Teddy Riner won gold at the Bercy in 2008, 2009, 2010, 2011, 2012 and 2013, a 6 year reign that then came to a halt and he stayed away from the Paris Grand Slam until going again in 2019. That year proved to be his ‘annus horribilus’ as he lost to Kageura (JPN) in front of a silenced stadium.

Teddy’s records are all remarkable. For example, he has won 8 grand slams in his career out of the 9 he contested. 6 of those gold medals are Parisian. Clarisse has 6 Paris golds and Teddy seemed destined to surpass that in 2023.

In fact Audrey and Teddy won their 6th and 7th titles respectively, on the final day of the event and offered the passionate arena spectators a very big finish! The crowd created their own light show as an impromptu celebration, switching on their mobile phone lights to shine like a star cloth, twinkling in appreciation of all they were given over the two days.

With all contests and presentations complete, a happy host nation can be proud of their organisation, their promotion of the judo values and of the stage they created for the best judoka in the world. France were at the top of the medal table with their 4 golds, 3 silvers and 4 bronzes.

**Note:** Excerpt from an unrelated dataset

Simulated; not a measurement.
{"formula": "LiMn2SnO6", "space_group": "P1", "property": "effective masses", "method": {"name": "r²SCAN+U without spin–orbit coupling or phonons, as the bare bands' conductivity masses, averaged over each edge's carriers at 300 K", "program": "The DFT code and BoltzTraP2 26.3.1", "known_error": "Our tests don't cover masses that fail their checks, or that are from a gap under 0.1 eV."}, "notes": ["Carrier masses, by BoltzTraP2 on the DFT code's bands in r²SCAN+U without spin–orbit coupling, whose gap is 0.07 eV. They are averaged over the carriers in all of a band edge's valleys at 300 K, with one relaxation time. Below, k is in the reciprocal axes of the conventional cell. The figures in these notes are only a guide, and aren't given as values.", "These masses can depend strongly on the U, and with the same U two codes differed by a quarter in one of our tests. Real carriers in such a crystal may hop as small polarons, which are left out.", "The remaining notes are on the crystal's structure and ground state.", "In our tests on oxides, the gap in r²SCAN with a U missed measured ones by 0.5 eV on average, and was about as often too wide as too narrow.", "r²SCAN+U can choose the wrong magnetic order, or give one to a crystal that really has none."], "caution": "Some of these results are doubtful; see the notes after them.", "values": {"electron_mass_mₑ": null, "hole_mass_mₑ": null}, "structure": {"cell": {"a": 5.007, "b": 5.11, "c": 5.308, "alpha": 63.53, "beta": 89.67, "gamma": 61.4}, "sites": [["Li", "1a", 0, 0, 0], ["Mn", "1a", 0.214, 0.5643, 0.6328], ["Mn", "1a", 0.7266, 0.5464, 0.1449], ["Sn", "1a", 0.5128, 0.9713, 0.5292], ["O", "1a", 0.1144, 0.0374, 0.3626], ["O", "1a", 0.3202, 0.11, 0.8312], ["O", "1a", 0.4495, 0.446, 0.3611], ["O", "1a", 0.5753, 0.4864, 0.844], ["O", "1a", 0.8365, 0.7229, 0.3559], ["O", "1a", 0.9357, 0.722, 0.8474]], "relaxed_in": "r²SCAN+U (U = 1.7 eV on Mn)", "starting_structure": "a calculated one from the Alexandria database"}, "ground_state": {"method": "r²SCAN+U", "program": "dft", "energy_above_hull_meV_per_atom": 106, "magnetic_order": "ferromagnetic"}, "notes_on_the_results": {"notes": ["Electrons, whose edge lies at the zone-boundary point k = (0, 0.5, 0): 0.78 mₑ at 16° from a, 0.94 at 17° from c and 8.16 at 8° from the normal to the ac plane, with a harmonic mean of 1.22. Their density-of-states mass, that of one band with both spins which would hold as many carriers as all their valleys do, is 1.09 mₑ. At the edge's own wavevector, the next band of its spin lies 1.37 eV higher. Among the states within 0.1 eV of the edge, that vertical distance falls to about 1.22 eV. The other spin's edge lies about 2.06 eV higher.", "Holes, whose edge lies at the zone-boundary point k = (0, 0.5, 0.5): 0.53 mₑ at 14° from the normal to the ac plane, 1.27 at 15° from [110] and 3.54 at 18° from [10−1], with a harmonic mean of 1.02. Their density-of-states mass, that of one band with both spins which would hold as many carriers as all their valleys do, is 0.82 mₑ. At the edge's own wavevector, the next band of its spin lies 1.42 eV lower. Among the states within 0.1 eV of the edge, that vertical distance falls to about 1.22 eV. The other spin's edge lies about 1.48 eV lower.", "With a gap under 0.1 eV the masses are unsure, since a slight error in the levels could close it, or change a light mass greatly.", "The remaining notes are on the crystal's structure and ground state.", "The gap depends on the magnetic order: on the k-points of the final runs in r²SCAN+U, an order with opposed spins at +9.9 meV per Mn has a gap of about 0.6 eV, where the given order has none."]}, "run_times": {"this_property": ["r²SCAN+U single point with band energies, 5 runs (10 atoms, 10×10×10 k-mesh, spin-polarised): from 26 s (bands at 267 k-points) to 2.0 min (bands at 312 k-points) on 16 vCPUs, summing to 6.3 min.", "BoltzTraP2, band interpolation and Boltzmann transport (10 atoms, 2 bands, 799 irreducible k-points): 21 s on 4 vCPUs (AMD EPYC).", "Together these used 1.7 vCPU-hours."]}}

Second, after a late surge from Van t End and Korrel, were the Netherlands and third were the Georgian team.

The athletes, whether medal winners or not, gave us drama, emotion, stories, memories and most of all fantastic judo. Results, even when echoed by disappointment for some were met with respect and honour. Records were made, lessons learned and a whole judo family was part of another very special edition of the Paris Grand Slam.